|
Lots of probabilistic models are typically optimized with expectation maximization: HMMs/LDS, Mixture models, factor analysis and sometimes even pPCA. For all of them, the log likelihood can be written down easily and so can its derivative. I wonder if anyone has practical experiences with using gradient based optimizers such as SGD, CG, LBFGS, RPROP, et al directly on the log likelihood. I have especially the following questions in mind:
|
|
There are two things which could roughly be described as directly optimizing the likelihood. The first is using EM to bound the true marginal log-likelihood function but optimizing the EM bound (as a function of Z and theta) with true optimizers instead of doing coordinate ascent. The other is to not use the EM bound at all. The second is really not practical in most cases because you'd have to sum an exponential number of terms to compute the normalizing constant (which, as a function of the parameters, is not at all a constant here; it's the equivalent of the feature expectations according to the model in logistic regression, roughly speaking), which is needed to compute the gradient and the hessian. In the clustering case, for example, you'd have to sum over all possible clustering assignments of all points jointly, as for each value of these you have different optimal parameter settings (the EM bound is derived by assuming independence). However, in models like LDA that might be practical. So from now on I'll assume you're talking about the first alternative above, which is using true optimization algorithms to optimize the EM bound as a function of Z and theta. You will find some discussion of this in a question I asked a while ago in this website. The main motivators for not using gradient optimizers is that doing coordinate ascent in these models is just too easy, and most people are afraid of constrained optimization (it needs to be constrained as every Z has to be positive and all Zs must sum to 1). So, to your specific points:
I was actually asking for the second alternative.

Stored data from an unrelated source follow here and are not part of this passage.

Surrogate-model predictions (not first-principles results).

ML-DFT-r2SCAN run on Ti2Y2Si2N (space group I4/mmm, No. 139), (0 0 1)-oriented surface finished: surface energy = 0.98 J/m2
ML-r2SCAN with hybrid band edges run on interface between a-Mg0.8Er0.2O1.1 and 4H-SiC (remark: a learned potential made the glass; this method failed a lab check; 4f levels left out) finished: electron barrier = -0.13 eV
ML-r2SCAN+rVV10 run on Bi5Pt2 (space group C2/c, No. 15), (1 0 0)-oriented surface finished: work function = 4.21 eV
ML-DFT-HSE06 run on Ca3HgOSb2 (space group Cm) finished: electronic permittivity = 10.1
ML-DFT-r2SCAN run on HfOS (space group P4/nmm) finished: mean electron mass = 0.39 m_e
ML-DFT-HSE06 run on HfInS (space group C2/m) finished: predicted band gap = 0.00 eV
ML-r2SCAN+rVV10 run on Sb (space group R-3m, No. 166), dilute-limit Sn incorporation finished: heat of solution from its element = 0.05 eV
ML-DFT-r2SCAN run on Ti2ScLiO6 (space group R3, No. 146) (remark: without LO-TO splitting) finished: top optical phonon = 748 cm-1
ML-r2SCAN+rVV10 run on AlInSiIrSe6 (space group P-1, No. 2) finished: mean electron mass = 1.17 m_e
ML-DFT-HSE06 run on InTl2NaI4 (space group P2/m, No. 10) finished: predicted band gap = 1.95 eV
ML-r2SCAN+rVV10 run on Sn(100) on PtSi(111) (MnP structure) (remark: this method failed a lab check) finished: work of separation = 1.62 J/m²
ML-r2SCAN+rVV10 with HSE06 band edges run on P63mc AlN(10-10) on Fd-3m Ge(100) finished: valence offset (film less substrate) = -3.04 eV
ML-r2SCAN+rVV10 run on C13H17NO4Se (space group P2_1, No. 4) finished: mean electron mass = 6.6 m_e
ML-DFT-r2SCAN run on Al0.81Ba0.19Ox glass (remark: a learned potential made the glass) finished: static dielectric constant = 9.5
ML-r2SCAN with HSE06's shift run on amorphous Sn49Ni38Si13 oxide (remark: a learned potential made the glass; this method failed a lab check) finished: predicted Tauc gap = 2.80 eV
ML-DFT-r2SCAN run on GaAu5Fe (space group P4/mmm, No. 123) finished: bulk modulus = 133 GPa
ML-r2SCAN+rVV10 run on zinc oxide (11−20) with a vanadium(110) overlayer (remark: this method failed a lab check) finished: work of separation = 3.03 J/m²
ML-DFT-r2SCAN run on Hg3PtCs (space group Pm-3m, No. 221) finished: energy of formation = -0.23 eV/atom
ML-r2SCAN+U run on MgMn4Zn3Bi4O24 (space group P-31c) finished: plasma frequency = 1.06 eV
ML-r2SCAN+rVV10 with HSE06 band edges run on ceria(111) (Fm-3m) with a lanthanum bismuthide (100) (Fm-3m) overlayer (remark: this method failed a lab check) finished: electron barrier = 0.71 eV
ML-r2SCAN+rVV10 run on NaCuUSe3 (space group Cmcm) (remark: without LO-TO splitting) finished: top optical phonon = 213 cm-1
ML-r2SCAN+rVV10 run on monolayer phosphorene on Ru(0001) finished: unrelaxed work of separation = 3.80 J/m²
ML-r2SCAN+rVV10 run on amorphous Al45Si38Y12B5 oxynitride with 35% N (remark: a learned potential made the glass) finished: density = 3.24 g/cm³
ML-DFT-r2SCAN run on Zr2La2O7 (space group Fd-3m, No. 227) (remark: without LO-TO splitting) finished: top optical phonon = 735 cm-1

I was not aware that EM is also practical in cases where the partition function cannot be computed efficiently. For the models I am using, this is the case however: constraints on the parameters make sure the density function integrates to one. (e.g. for a mixture of Gaussians, all you have to do is to make sure that the responsibilities are positive and sum to one, which can be done by optimizing wrt to parameters which you put into a softmax/boltzmann distribution in order to get the actual responsibilities). Thanks for the link to the other question.
(Aug 27 '11 at 16:01)
Justin Bayer
1
@Justin: In mixtures of Gaussians the Zs are actually discrete variables; the choice of a vector of responsabilities that sum to one is a relaxation involved in EM (think about the mixture model generatively: for each point you first pick a mean/covariance pair with either uniform probability or sampling from a global vector of probabilities phi (in the case where you integrate out the mixture proportions) and then from that single mean/covariance pair you sample the point at hand. So if you know from which mixture each point was sampled from (the latent variables) you can write down the log-likelihood as a sum of the priors of the mixture components plus a sum over points of a gaussian centered on the right component. If you don't know the latent variables then you have to marginalize them out, and you have to marginalize over all possible z variables jointly, since (for example) if you permute the cluster assignments you need to get the same probabilities out. This induces a multimodal posterior, which is the source of the problem, hence the EM bound. You can see more details in one of the many questions about EM in this site: http://metaoptimize.com/qa/questions/1655/what-is-a-general-form-of-the-em-algorithm (see spinxl39's answer or my own for references).
(Aug 27 '11 at 19:51)
Alexandre Passos ♦
Thanks, very insightful.
(Aug 28 '11 at 11:58)
Justin Bayer
|